El Pollo Loco Franchisees Sue Parent Firm
Eleven El Pollo Loco franchisees have filed a lawsuit against the fast-food chicken chain’s parent company, alleging that its management has failed to live up to goals for marketing, development of new products and expansion, attorneys said Friday.
As a result, 13 of the 49 El Pollo Loco restaurants operated by the disgruntled franchisees have closed, says the lawsuit filed Wednesday in Orange County Superior Court. The suit seeks at least $90 million in damages.
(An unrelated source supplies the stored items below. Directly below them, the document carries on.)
Calculated properties

Within r2SCAN, La5PdAu2 in Pbam is found to have a minimum La–Pd interatomic distance of 2.89 angstrom and a minimum La–Au interatomic distance of 3.12 angstrom. Within r2SCAN+rVV10, Rb$_2$AgSb in Cmcm is found to have a minimum Ag–Sb interatomic distance of 2.69 angstrom and a nearest-neighbour spacing d(Rb–Rb) of 3.70 angstrom. Within r2SCAN, Sr$_6$PuO$_8$ in Fm$\bar{3}$m is found to have a minimum Pu–O interatomic distance of 2.24 angstrom and a minimum Sr–O interatomic distance of 2.56 angstrom. CsBaSiO$_3$(OH) in P2$_1$ was studied in r2SCAN, where its minimum H–O interatomic distance equals 1.01 angstrom, its minimum Si–O interatomic distance equals 1.62 angstrom, its minimum Ba–O interatomic distance equals 2.52 angstrom and its minimum Cs–O interatomic distance equals 3.05 angstrom. MoCo$_2$Ni in I4/mmm was studied in r2SCAN, where its minimum Co–Ni interatomic distance equals 2.50 angstrom and its minimum Mo–Co interatomic distance equals 2.50 angstrom. Sc11Ni4In9 in Cmmm was studied in r2SCAN, where its minimum Sc–Ni interatomic distance equals 2.59 angstrom, its minimum Ni–In interatomic distance equals 2.85 angstrom and its minimum Sc–In interatomic distance equals 2.96 angstrom. Within r2SCAN+rVV10, CdGe$_5$Br$_{12}$ in C2/m is found to have a minimum Cd–Br interatomic distance of 2.78 angstrom and a minimum Ge–Br interatomic distance of 2.81 angstrom. B1 YbTe was studied in r2SCAN+rVV10, where its minimum Yb–Te interatomic distance equals 3.11 angstrom. Within r2SCAN+rVV10, KTlAl2I8 in R-3 is found to have a minimum Al–I interatomic distance of 2.53 angstrom, a minimum Tl–I interatomic distance of 3.49 angstrom and a minimum K–I interatomic distance of 3.95 angstrom. Within r2SCAN+U, BaNiReO$_6$ in C2 is found to have a minimum Re–O interatomic distance of 1.82 angstrom, a minimum Ni–O interatomic distance of 1.85 angstrom and a minimum Ba–O interatomic distance of 2.66 angstrom. FeCoAl2 in P4/mmm was studied in r2SCAN, where its minimum Co–Al interatomic distance equals 2.45 angstrom and its minimum Fe–Al interatomic distance equals 2.56 angstrom. Within r2SCAN, NiSnAs in Pmn2$_1$ is found to have a minimum Ni–As interatomic distance of 2.35 angstrom and a minimum Ni–Sn interatomic distance of 2.57 angstrom. SrCa10Mg2 in Fmmm was studied in r2SCAN, where its nearest-neighbour spacing d(Ca–Ca) equals 3.50 angstrom, its minimum Ca–Mg interatomic distance equals 3.50 angstrom and its minimum Sr–Ca interatomic distance equals 4.36 angstrom. FeBr$_2$Cl in Imm2 was studied in r2SCAN+U+rVV10, where its minimum Fe–Cl interatomic distance equals 2.17 angstrom and its minimum Fe–Br interatomic distance equals 2.52 angstrom. Mg$_3$Cu$_4$Ga$_4$ in Immm was studied in r2SCAN, where its minimum Cu–Ga interatomic distance equals 2.38 angstrom and its minimum Mg–Cu interatomic distance equals 2.77 angstrom. CaCu$_5$Al$_2$ in Immm was studied in r2SCAN, where its minimum Cu–Al interatomic distance equals 2.45 angstrom, its nearest-neighbour spacing d(Cu–Cu) equals 2.45 angstrom and its minimum Ca–Cu interatomic distance equals 3.09 angstrom. Pd$_6$BAs$_2$ in P2$_1$/c was studied in r2SCAN, where its minimum Pd–B interatomic distance equals 2.08 angstrom and its minimum Pd–As interatomic distance equals 2.53 angstrom. Within r2SCAN+rVV10, CsKNaI3 in P21/m is found to have a minimum Na–I interatomic distance of 3.05 angstrom, a minimum K–I interatomic distance of 3.42 angstrom and a minimum Cs–I interatomic distance of 3.83 angstrom. Within r2SCAN, YRhPt2Ge2 in P-3m1 is found to have a minimum Pt–Ge interatomic distance of 2.46 angstrom, a minimum Rh–Ge interatomic distance of 2.76 angstrom and a minimum Y–Pt interatomic distance of 3.10 angstrom. Within r2SCAN+rVV10, C$_6$H$_{22}$N$_4$OS$_3$Sn in P$\bar{1}$ is found to have a minimum H–O interatomic distance of 0.97 angstrom, a minimum N–H interatomic distance of 1.02 angstrom, a minimum H–C interatomic distance of 1.09 angstrom, a minimum N–C interatomic distance of 1.46 angstrom, a minimum H–S interatomic distance of 2.22 angstrom and a minimum Sn–S interatomic distance of 2.34 angstrom. SrAgIn$_2$ in R3m was studied in r2SCAN, where its minimum Ag–In interatomic distance equals 2.77 angstrom and its minimum Sr–Ag interatomic distance equals 3.35 angstrom. Within r2SCAN, Cu$_2$Au$_3$Ge in P4/mmm is found to have a minimum Cu–Au interatomic distance of 2.68 angstrom and a nearest-neighbour spacing d(Ge–Ge) of 2.90 angstrom. Within r2SCAN, Fe$_3$Rh$_2$Pd in P4/mmm is found to have a minimum Fe–Rh interatomic distance of 2.58 angstrom and a minimum Fe–Pd interatomic distance of 2.68 angstrom. Within r2SCAN, Y$_3$Ni$_6$Ga$_2$ in Im$\bar{3}$m is found to have a minimum Ni–Ga interatomic distance of 2.45 angstrom and a minimum Y–Ni interatomic distance of 2.76 angstrom.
| compound | space group | case | theory | remark | result |
|---|---|---|---|---|---|
| 1T-HfS2 | P-3m1 | Ru on Hf's site | DD-RSH-CAM | - | r_min(Ru–S), charge state q = +1 2.37 Å; Ru displacement from the ideal lattice site, charge state +1 0.06 Å; r_min(Ru–S), charge state q = 0 2.38 Å; Ru displacement from the ideal lattice site, charge state 0 0.02 Å; r_min(Ru–S), charge state q = -1 2.44 Å; Ru displacement from the ideal lattice site, charge state -1 0.00 Å |
| adsorbate-free Mo(110) surface | - | ordered monolayer of the thiol C10H5F17S (R-SH → RS* + ½ H2, R = 1H,1H,2H,2H-perfluorodecyl), 2.38 molecules per nm², 1 per cell | rev-vdW-DF2 | this kind of calculation missed its lab check | height of the monolayer's topmost atom above that of the uncoated surface, excluding hydrogen atoms 11.1 Å |
| amorphous SiO2 with a methylated surface, used as a model of SiOCH, having 2.8 Si-CH3 and 1.4 OH per square nanometer | - | reaction O-H* + SiMe3(OMe) → O-SiMe3* + MeOH (SiMe3(OMe) = methoxytrimethylsilane), 1.45 nm² cell | rev-vdW-DF2//r2SCAN+rVV10 | not checked against measurements; one patch of a glass that a learned potential made; the slab may have a lower form | final-state energy with products adsorbed, relative to reactants at infinite separation -0.81 eV; reaction energy from the separated reactants to the separated products -0.41 eV; energy required to desorb the gaseous product 0.40 eV |
| beta-Si3N4 | P63/m | Ge on Si's site next to interstitial O, charge 0, atom: O with 1 N at 1.51 Å and 1 Si at 1.82 Å, part of the defect | r2SCAN ΔSCF | such values missed their lab check | O 1s XPS chemical shift vs. O on the N site (q = +1) -2.59 eV; O 1s initial-state CLS vs. O_N (q = +1) -2.33 eV; final-state component of the O 1s CLS (vs. O_N with q = +1) -0.26 eV |
| β-Sn (221)[1-10] symmetric tilt grain boundary | - | - | RPBE | the same calculation in r2SCAN missed its lab check; the boundary is a wide layer | grain-boundary energy, γGB 0.198 J/m² |
| Si(100)-2×1 with the dangling bond of every dimer atom saturated by one H | - | etch step (*Si)2(*SiH)Si(OCH3) + H2O(g) → (*Si)2Si(OCH3)(OH) + *SiH2 (H2O breaking the Si-Si dimer bond), 1.18 nm² cell | transition-state theory on rev-vdW-DF2//r2SCAN+rVV10 | r2SCAN+rVV10 missed its lab check on barriers | log10 reaction rate (s⁻¹ per free site, from gas, 1 Torr, 25 °C) -14.5; log10 reaction rate (s⁻¹ per free site, from gas, 1 Torr, 250 °C) -7.2; log10 reaction rate (s⁻¹ per free site, from gas, 1 Torr, 600 °C) -3.2; log10 k (k in s⁻¹, reaction from the adsorbed state, 25 °C) -9.3; log10 k (k in s⁻¹, reaction from the adsorbed state, 250 °C) -0.2; log10 k (k in s⁻¹, reaction from the adsorbed state, 600 °C) 4.7 |
| gas-phase dissociative ionization e⁻ + GaMe2(OEt) → GaMe(OEt)⁺ + CH3 + 2 e⁻ | - | - | ωB97M-V//ωB97X-D3(BJ) | not checked against measurements | thermochemical threshold at 0 K 9.60 eV |
| gaseous Si(NMe2)2(OiPr) | - | name: bis(dimethylamido)(isopropoxo)silicon | binary-encounter-Bethe (BEB) theory on Hartree-Fock orbitals with an ωB97M-V threshold | not checked against measurements | Maxwellian electron-impact ionization rate coefficient at Te = 2 eV 9.9e-16 m³/s; Maxwellian electron-impact ionization rate coefficient at Te = 3 eV 5.9e-15 m³/s; Maxwellian electron-impact ionization rate coefficient at Te = 5 eV 3.5e-14 m³/s; Maxwellian electron-impact ionization rate coefficient at Te = 10 eV 1.8e-13 m³/s |
| bismuth-doped ZrO2 in the polar Pca2_1 phase, Bi on 12.5% of cation sites with compensating V_O on 3.12% of O sites | - | stress-free, one quasi-random Zr28Bi4O62 cell | HSE06 | not checked against measurements | unit-cell edge length a 5.359 Å; unit-cell dimension along the b axis 5.111 Å; c-axis lattice parameter 5.140 Å |
| rutile SnO2(110) fluorinated to a coverage of 9.3 F atoms/nm² | - | reaction Sn* + 4 F* + Si(CH3)3(OCH3)(g) → Sn vacancy + SnF3(OCH3)(g) + SiF(CH3)3(g) at a top Sn atom (originally bonded to 5 O and 1 F), 1.29 nm² cell | ωB97M-V//r2SCAN+rVV10 | r2SCAN+rVV10 missed its lab check on which materials etch; sensitive to the slab's thickness | overall energy of reaction per atom etched 5.68 eV |
| gas-phase dissociative ionization e⁻ + GeMe2Br → GeMeBr + CH3⁺ + 2 e⁻ | - | - | B2GP-PLYP-D3(BJ)//ωB97X-D3(BJ) | not checked against measurements | thermochemical threshold at 0 K 11.48 eV |
| CoSi2(111) (bare, Si-Co-Si termination) | - | surface Co atom (bonded to H and 7 Si, and to C of the adsorbate; 0.4 Å below the adsorbate-free surface's top heavy atom) beside intact adsorbed MgCp2, coverage 0.91 per nm² | r2SCAN+rVV10 | partly dissociated, with a bond stretched by over 18% | internuclear distance of the cobalt-hydrogen bond 1.72 Å; minimum Co–Si bond length 2.26 Å; longest Co–Si bond length 2.47 Å; length of the Co-C bond to the adsorbed species 2.20 Å |
| amorphous In-Ga oxide (In:Ga = 1:2) | - | Ga atom (bonded to 5 O at 1.89 to 2.06 Å), defect-free, quenched sample 1 | r²SCAN | such values missed their lab check; a learned potential made the glass | C_Q(⁷¹Ga) -20.5 MHz; asymmetry parameter of the nuclear quadrupole interaction 0.14 |
| the gas-phase dissociative electron attachment e⁻ + TaO2Br → TaO2 + Br⁻ | - | - | ωB97M-V//ωB97X-D3(BJ) | not checked against measurements | thermochemical threshold at 0 K 0.70 eV |
| gaseous TiMe4⁻ | - | doublet, anion of: tetramethyltitanium | ωB97X-D3(BJ) | - | Ti–C distance (center to ligand) 2.178 Å; smallest C–Ti–C bond angle 105 °; ∠(C–Ti–C)_max 112 ° |
| reaction Ru(C6H6)(chd)(g) + 3 CH3OH(g) → Ru(s) + 2 cyclo[CH2CH2CH2CH2CHCH](g) + 3 HCHO(g) | - | chd: 1,3-cyclohexadiene | RPBE//rev-vdW-DF2 | this method missed its lab check, putting depositions too far uphill | reaction energy without zero-point or thermal corrections -0.04 eV; Gibbs free energy of reaction at 200 °C and 1 bar partial pressure of each gas -0.88 eV; Gibbs free energy of reaction at 300 °C and 1 bar partial pressure of each gas -1.01 eV; Gibbs free energy of reaction at 400 °C and 1 bar partial pressure of each gas -1.14 eV |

James C. Verney, chief operating officer of El Pollo Loco, the Irvine-based subsidiary of TW Holdings Inc., acknowledged that some franchisees have faced difficult times. But he said the lawsuit is without merit and “the people raising hell are the people, frankly, who have not paid the bills.”
The lawsuit blames El Pollo’s parent for allegedly ignoring the chain, which it acquired in 1987. The disgruntled franchisees charge that South Carolina-based TW Holdings has poured most of its time and money into its other food operations, such as the Denny’s coffee shop chain.
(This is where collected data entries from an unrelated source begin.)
First-principles data

According to ωB97X-D3(BJ), the product complex for the gas-phase ligand-exchange reaction In(CH3)3 + AlCl3 → In(CH3)2Cl + Al(CH3)Cl2 (singlet) has a In-C distance (bond that the reaction breaks) of 4.54 Å, a In-C Mayer bond order (bond that the reaction breaks) of 0.00, a Al-Cl distance (bond that the reaction breaks) of 2.25 Å, a Al-Cl Mayer bond order (bond that the reaction breaks) of 0.74, a In-Cl distance (bond that the reaction forms) of 2.59 Å and a In-Cl Mayer bond order (bond that the reaction forms) of 0.41.

According to r²SCAN, an O atom (bonded to 2 In and 1 Ga; 3.68 Å from the defect) at an O vacancy holding two H (charge +2; as one H on metal and a hydroxyl; the missing O was bonded to 1 Ga and 3 Zn; nearest metals Zn at 1.8 Å, Zn at 1.9 Å, Zn at 2.1 Å, Ga at 2.4 Å and In at 3.4 Å) in a-In–Ga–Zn–O with cation ratio In:Ga:Zn = 1:2:1 (remark: not checked against measurements; a learned potential made the glass; without the cell's charged background, about 0.2 eV higher per unit of positive charge; with the core hole its sign may differ) has an initial-state O 1s binding-energy shift (relative to its element's mean in the defect-free film) of 0.25 eV and an initial-state O 1s binding-energy shift (relative to the same atom without the defect) of 0.26 eV.

At the PBE0-D3(BJ) level, the gas-phase reaction GeBr4 + H2S → GeBr3(SH) + HBr (remark: not checked against measurements) shows a reaction enthalpy at 298 K of 22.0 kJ/mol and a reaction entropy at 298 K and 1 bar of 18 J/(mol K).

According to B2GP-PLYP-D3(BJ)//ωB97X-D3(BJ), the gas-phase dissociation Al(SiMe3)Cl2 → AlCl2 + SiMe3 (remark: not checked against measurements) has a bond dissociation energy at 0 K of 3.07 eV.

At the ωB97M-V/SMD//B3LYP-D4 level, the wet-etch step in which aqueous F⁻ with NH4⁺ cleaves the Si-Si bond of SiH2(SiH3)-SiH3 (cluster model of Si) (3 further explicit waters, etchant at 1 mol/L, its parts already together, associative path) (remark: this method missed its lab check) shows a Gibbs energy of the reactant complex relative to the separated reactants (25 °C) of 30.0 kJ/mol, a Gibbs energy of the first transition state relative to the separated reactants (Si-F forms, 25 °C) of 62.3 kJ/mol, a Gibbs energy of the first intermediate relative to the separated reactants (adduct, 25 °C) of 55.1 kJ/mol, a Gibbs energy of the second intermediate relative to the separated reactants (with the bond broken and a new group on the center, 25 °C) of 95.7 kJ/mol, a Gibbs energy of the third transition state relative to the separated reactants (Si-O forms and 2 H transfers, 25 °C) of 108.1 kJ/mol and a Gibbs energy of the product complex relative to the separated reactants (25 °C) of -26.8 kJ/mol.

According to optB86b-vdW on r²SCAN geometries, Fe interstitial migration in TiSi2 (Fddd, orthorhombic) (axes a < b < c) (remark: not checked against measurements) has a migration barrier (in all three dimensions) of 1.55 eV and a solution energy at the highest saddle (against bulk Fe) of 2.74 eV.

According to r²SCAN, an unsupported 1.07-nm-thick nanosheet with (111) faces, made of NiAl (Pm-3m, cubic) (13 atomic layers, both faces Al-terminated, with 7.1 Cl atoms/nm² adsorbed in an ordered layer on the top face, 300 K, current along [1-21]) (remark: not checked against measurements) has a ballistic conductance per width of 9.29 G₀/nm, a ballistic conductance per cross-sectional area of 0.670 ×10¹⁵ S/m², a ratio to the bulk's ballistic conductance per area of 0.640, a ratio to the bulk's conductivity (at the same constant relaxation time) of 0.505 and a ratio to the clean film's ballistic conductance (along the same crystal direction) of 0.988.

At the r²SCAN level, an Cu atom inserted into amorphous Si2N2O (charge +1, mean over cells' lowest sites) (remark: a learned potential made the glass; the guest binds to a flaw of the glass in some cells) shows a Bader charge of Cu of 0.62 e and a net spin moment of 0 μB.

At the r²SCAN-D4/SMD//B3LYP-D4 level, aqueous-phase Si–N bond cleavage by H2O, aided by F⁻, in the SiN_x model cluster Si(NH2)2(OH)-NHSiH3 (3 further explicit waters, etchant at 1 mol/L, associative path) (remark: this method missed its lab check) shows a Gibbs energy of the fourth intermediate relative to the separated reactants (adduct, 25 °C) of 12.7 kJ/mol, a Gibbs energy of the fifth transition state relative to the separated reactants (Si-N breaks, 25 °C) of 30.7 kJ/mol and a Gibbs energy of the product complex relative to the separated reactants (25 °C) of -18.9 kJ/mol.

“As a result of the acquisition . . . El Pollo has been left a mere shell, unable to fulfill its obligations to its franchisees,” the lawsuit states.
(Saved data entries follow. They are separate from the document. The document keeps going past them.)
At the optB88-vdW level, δ-erbium(III) sulfide shows a lattice parameter along the a axis of 10.090 angstrom, a b lattice parameter of 3.970 angstrom, a lattice constant c of 17.513 angstrom and an interaxial angle β of 98.65 degrees.
According to HSE06, thallium gallium telluride (TlGaTe2) (I4/mcm, no. 140) has a lattice parameter along the a axis of 8.589 angstrom and a lattice constant c of 6.885 angstrom. In the lab, it shows a = 8.429 Å.
At the vdW-DF2 level, alpha-SnO (P4/nmm) shows a lattice parameter along the a axis of 3.960 angstrom and a lattice constant c of 5.512 angstrom. In the lab, it shows a = 3.802, c = 4.836 Å (litharge type (B10), 299 K).
At the r2SCAN+D4 level, lithium metagermanate (Li2GeO3) (Cmc2_1, no. 36) shows a lattice parameter along the a axis of 9.551 angstrom, a b lattice parameter of 5.427 angstrom and a lattice constant c of 4.836 angstrom. Measurements on it find a = 9.634, b = 5.481, c = 4.843 Å (diffraction, on the paper's own axes).
According to BLYP, CdSb-type zinc monoarsenide has a lattice parameter along the a axis of 5.969 angstrom, a b lattice parameter of 7.445 angstrom and a lattice constant c of 7.828 angstrom. When it is measured, a = 5.677, b = 7.28, c = 7.559 Å (X-ray diffraction, on the paper's own axes).
According to PBE, L12 Fe3Pt (Pm-3m) has a lattice parameter along the a axis of 3.737 angstrom. Measurements on Fe3Pt (Pm-3m) find a = 3.727 Å.
According to r2SCAN+rVV10, chalcopyrite copper aluminum ditelluride has a lattice parameter along the a axis of 6.014 angstrom and a lattice constant c of 11.955 angstrom. As measured, it has a = 5.976, c = 11.8 Å (chalcopyrite, 298 K).
According to PBE, C15 NbCo2 (Fd-3m) has a lattice parameter along the a axis of 6.727 angstrom. Measurements on NbCo2 (Fd-3m) find a = 6.75 Å (MgCu2 type (C15)).
According to optB86b-vdW, vanadyl molybdate (VMoO5) (P4/n, no. 85) has a lattice parameter along the a axis of 6.587 angstrom and a lattice constant c of 4.307 angstrom. Experimentally, it has a = 6.608 Å.
At the BLYP level, K2AgIn3Se6 (C2/c) shows a lattice parameter along the a axis of 12.217 angstrom, a b lattice parameter of 12.189 angstrom, a lattice constant c of 22.166 angstrom and an interaxial angle β of 98.37 degrees.
At the revPBE+D3 level, γ-nickel orthosilicate (remark: D3 may have made this false) shows a lattice parameter along the a axis of 8.088 angstrom. When Ni2SiO4 (Fd-3m) is measured, a = 8.043 Å (γ (spinel), 296 K, X-ray diffraction).
At the PBE level, RbSc(SeO3)2 (P6_3mc, no. 186) shows a lattice parameter along the a axis of 5.673 angstrom and a lattice constant c of 12.808 angstrom. Measurements on it find a = 5.593, c = 12.233 Å (298 K, diffraction).
At the LAK level, half-Heusler LiCdP (F-43m, no. 216) shows a lattice parameter along the a axis of 6.194 angstrom. As measured, it has a = 6.096 Å (MgAgAs type).
At the vdW-DF2 level, calcium titanium silicate (CaTiSiO5) (C2/c, no. 15) shows a lattice parameter along the a axis of 6.707 angstrom, a b lattice parameter of 8.871 angstrom, a lattice constant c of 7.176 angstrom and an interaxial angle β of 114.03 degrees.
According to vdW-DF-cx, cubic CoSe2 (Pa-3) has a lattice parameter along the a axis of 5.766 angstrom. Measurements on CoSe2 (Pa-3) find a = 5.859 Å.
At the LAK level, hexagonal Mn5Si3 (P63/mcm) shows a lattice parameter along the a axis of 7.073 angstrom and a lattice constant c of 4.895 angstrom. In experiments on it, a = 6.91, c = 4.81 Å (hexagonal D8_8, 300 K).
According to revPBE, Li2Pd3B (P4332) has a lattice parameter along the a axis of 6.865 angstrom. Experiment gives it a = 6.753 Å (diffraction).
At the r2SCANh level, cubic double perovskite Ba2YbTaO6 shows a lattice parameter along the a axis of 8.385 angstrom. Experiment gives it a = 8.39 Å (diffraction).
At the optB86b-vdW level, delafossite silver indium oxide shows a lattice parameter along the a axis of 3.298 angstrom and a lattice constant c of 18.990 angstrom. Experiment gives it a = 3.276, c = 18.875 Å (3-layer polytype, powder X-ray diffraction).
At the BLYP level, YbFe2O4 (R-3m) shows a lattice parameter along the a axis of 3.478 angstrom and a lattice constant c of 25.808 angstrom. In experiments on it, a = 3.45 Å.
At the r2SCAN+D4 level, eitelite Na2Mg(CO3)2 shows a lattice parameter along the a axis of 4.924 angstrom and a lattice constant c of 16.195 angstrom. Experiment gives it a = 4.946, c = 16.422 Å (diffraction).
At the r2SCAN+D4 level, gamma′-tetrairon nitride shows a lattice parameter along the a axis of 3.782 angstrom. In experiments on Fe4N (Pm-3m), a = 3.799 Å (γ, powder, in multiphase product, ammonia at 450 C, X-ray diffraction).
At the SCAN level, Na2Ga2GeS6 (Fdd2, no. 43) shows a lattice parameter along the a axis of 12.597 angstrom, a b lattice parameter of 22.600 angstrom and a lattice constant c of 7.257 angstrom. Experiment gives it a = 12.405, b = 22.73, c = 7.274 Å (293 K, diffraction, on the paper's own axes).
At the LDA level, C-type gadolinium oxide shows a lattice parameter along the a axis of 10.622 angstrom. Measurements on it find a = 10.811 Å (293 K, diffraction).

The company has broken its agreement with the franchisees by not living up to promises to adequately advertise, develop market information badly needed by the franchisees, roll out new products and help franchisees pool their purchasing so they can take advantage of volume discounts, according to the suit.
The franchising operation has come to a virtual halt and the company is falling far short of its goal of 500 restaurants by 1992, the suit states.
The El Pollo chain--which evolved from a Mazatlan, Mexico, restaurant whose name in English means the Crazy Chicken--has grown fast in Southern California. Today, there are 117 company-owned and 101 franchised stores.